# INSTRUCTIONS TO FOLLOW
Decide whether each of these statements agrees with the article below on Evergrande and Chinese trade, answering yes or no and quoting the exact words that settle the matter.
1. Evergrande had around 1,300 projects in 280 cities when it collapsed.
2. The company's Hong Kong-listed shares were delisted in 2024.
3. The volume of crude oil imports rose in March.

# PASSAGE TO READ

────

Hui Ka Yan once topped Forbes’ list of Asia’s wealthiest people with a $42.5 billion fortune. On Monday, he stood in a Shenzhen courtroom and pleaded guilty to fraud, bribery, and the illegal absorption of public deposits. Within 24 hours, China’s customs bureau published figures showing exports had slumped to their weakest growth in six months while imports surged to their strongest pace in over four years.
Two body blows, one day. Together they capture a Chinese economy squeezed between the reckoning it engineered at home and a conflict it didn’t invite from abroad.
The Property Reckoning Closes
The Shenzhen Intermediate People’s Court heard that Hui’s Evergrande — once China’s biggest real estate firm — had siphoned millions of dollars in pre-sale deposits from homebuyers into new projects rather than finishing the homes they had paid for. Hundreds of properties across China sit unfinished. At its collapse, Evergrande had around 1,300 projects spread across 280 cities.
Evergrande carried more than $300 billion in liabilities when it collapsed, making it the world’s most indebted property developer. A Hong Kong court handed down a liquidation order in 2024. The company’s Hong Kong-listed shares subsequently lost 99% of their value before being delisted in 2025.
Hui expressed remorse during the two-day trial, according to Chinese state media. The court said it would deliver a verdict at a later date. The guilty plea effectively closes the criminal chapter of the Evergrande saga — the corporate face of China’s property crisis, triggered when Beijing cracked down on developer leverage in 2020.
The property downturn was deliberate policy. What arrived last month was not.
Exports Stall, Imports Surge
March export growth fell to 2.5% year-on-year in dollar terms, according to customs data released Tuesday, sharply missing analyst forecasts of 8.3%. The figure marks a dramatic deceleration from the combined 21.8% surge recorded in January and February, when AI-driven demand for semiconductors and servers pushed outbound shipments well above expectations.
The culprit: Iran’s closure of the Strait of Hormuz, through which roughly 20% of global oil and gas flows, and the resulting spike in energy costs and shipping disruption.
Zhiwei Zhang, president and chief economist at Pinpoint Asset Management, said the uncertainty of the global macro outlook driven by the Middle East conflict “likely weighed on the demand side,” straining exports.
The trade surplus shrank to $51.13 billion in March — less than half the $107.5 billion analysts expected and a fraction of the $214 billion surplus logged in the first two months of the year. Exports to the US fell 26.5%.
Meanwhile, imports surged 27.8% — the strongest reading since November 2021 and more than double the 11.2% analysts had forecast. The question is what that surge actually means.
Stockpiling or Stimulus?
The import jump was not driven by energy. Crude oil imports fell 2.8% by volume in March, and natural gas imports dropped 10.7% to their lowest level since October 2022, with Chinese vessels reportedly stuck in the strait.
Instead, the bellwether was South Korea. Korean exports to China — dominated by semiconductors and servers — surged 62.4% in March, with global chip shipments rising 151.4% on higher memory prices and AI-related demand. China’s rare earth imports more than tripled in value.

────

# STORED DATA
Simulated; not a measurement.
{"formula": "NaInHfCl6", "space_group": "P-31c", "property": "relaxed structure and formation energy", "method": {"name": "r²SCAN+rVV10", "program": "dft"}, "notes": ["A learned potential took the relaxation's first steps, and DFT finished it. No distortion of lower symmetry was looked for, except any that an order of spins or orbitals brings, so the crystal may be unstable against one.", "The values with spin–orbit coupling rest on a further run, with no atom moved. All the others leave it out.", "The hull is built from a list of measured and predicted phases of these elements, in the same method. Most of those were relaxed by a learned potential and then loosely by DFT, which in a few left the potential's cell as it was.", "In our tests the cohesive energies of 22 transition metals missed by 0.4 eV per atom on average, and a compound carries its elements' errors in proportion.", "The formation energy is relative to bcc Na, fcc In, hcp Hf and Cl₂ molecules.", "Our list of phases has no other structure of this formula, so none was compared.", "The gap of a halide in r²SCAN+rVV10 is typically 25 to 35% too narrow, by our tests."], "structure": {"cell": {"a": 6.907, "c": 12.65}, "sites": [["Na", "2c", "1/3", "2/3", 0.25], ["In", "2b", 0, 0, 0], ["Hf", "2d", "2/3", "1/3", 0.25], ["Cl", "12i", 0.0329, 0.3899, 0.6369]], "relaxed_in": "r²SCAN+rVV10", "before_relaxation": {"source": "a calculated one from the Alexandria database", "space_group": "P-31c", "cell": {"a": 7.03, "c": 13.355}, "sites": [["Na", "2c", "1/3", "2/3", 0.25], ["In", "2b", 0, 0, 0], ["Hf", "2d", "2/3", "1/3", 0.25], ["Cl", "12i", 0.0391, 0.3889, 0.6431]]}}, "values": {"formation_energy_eV_per_atom": -1.919, "energy_above_hull_meV_per_atom": 33, "cohesive_energy_eV_per_atom": 3.96, "band_gap_eV": 2.71, "gap_is_direct": false, "least_direct_gap_eV": 2.94, "density_g_per_cm3": 3.36, "volume_Å3_per_atom": 29.03, "magnetic_order": "none", "formation_energy_with_spin_orbit_eV_per_atom": -1.916, "band_gap_with_spin_orbit_eV": 2.67, "least_direct_gap_with_spin_orbit_eV": 2.88, "dimensions_of_bonding": 3, "is_polar": false, "nearest_neighbours_Å": {"Hf–Cl": 2.46, "Na–Cl": 2.76, "In–Cl": 3.11}, "neighbours": {"Na": "6 Cl at 2.76 Å [NaCl₆ octahedron, angles 75 to 96°]", "In": "6 Cl at 3.11 Å [InCl₆ octahedron]", "Hf": "6 Cl at 2.46 Å [HfCl₆ octahedron, angles 86 to 95°]", "Cl": "1 Hf at 2.46 Å, 1 Na at 2.76 Å and 1 In at 3.11 Å"}, "shortest_distances_of_other_pairs_Å": {"Na–Hf": 3.99}, "lowest_mixture_of_other_formulas": [{"formula": "In2HfCl6", "space_group": "P2_1/c", "share_of_atoms": 0.5, "formation_energy_eV_per_atom": -1.709, "structure_is_from": "OQMD"}, {"formula": "Na2HfCl6", "space_group": "P2_1/c", "share_of_atoms": 0.5, "formation_energy_eV_per_atom": -2.196, "structure_is_from": "OQMD"}], "energy_above_that_mixture_meV_per_atom": 33}, "notes_on_the_results": {"notes": ["Through its 6 Cl, Na shares edges with 3 Hf, and corners with 6 In. Through its 6 Cl, In shares corners with 6 Na and 6 Hf. Through its 6 Cl, Hf shares edges with 3 Na, and corners with 6 In.", "No moments survive from a start with parallel spins.", "The band gap is indirect, from Γ to M. The least direct gap lies at Γ."], "on_the_method": {"known_error": "On compounds with a large volume per atom in our tests, it missed measured formation enthalpies by 0.06 eV per atom and volumes by 1.7% on average. Its competing phases and elements may have used any of our builds. Put on one zero, their energies agreed within 0.13 meV per atom in nine of ten, but about one magnetic run in fifty ended in another state."}}, "run_times": {"relaxation_and_ground_state": ["The learned potential PET-MAD, first guess at the structure, which DFT may not use (18 atoms): 16 s on 4 vCPUs (AMD EPYC).", "r²SCAN+rVV10 single point, 2 runs (18 atoms): 17 s (18 k-points) and 30 s (32 k-points, spin-polarised) on 4 vCPUs (Intel Xeon).", "r²SCAN+rVV10 relaxation, 2 runs (18 atoms): 6 s (75 k-points, 2 steps) and 24 s (32 k-points, 7 steps) on 16 vCPUs (Intel Xeon).", "r²SCAN+rVV10 single point with band energies (18 atoms, 32 k-points, bands at 25 k-points): 13 s on 16 vCPUs (Intel Xeon).", "r²SCAN+rVV10 single point with band energies (18 atoms, 32 k-points, bands at 9 k-points): 26 s on 4 vCPUs (Intel Xeon).", "r²SCAN+rVV10+SOC single point with band energies (18 atoms, 18 k-points, bands at 9 k-points): 18 s on 16 vCPUs (Intel Xeon).", "Together these used 22 vCPU-minutes."]}}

────

# SOLUTION FOR THIS TASK
1. Yes: "At its collapse, Evergrande had around 1,300 projects spread across 280 cities."
2. No: "before being delisted in 2025"
3. No: "Crude oil imports fell 2.8% by volume in March"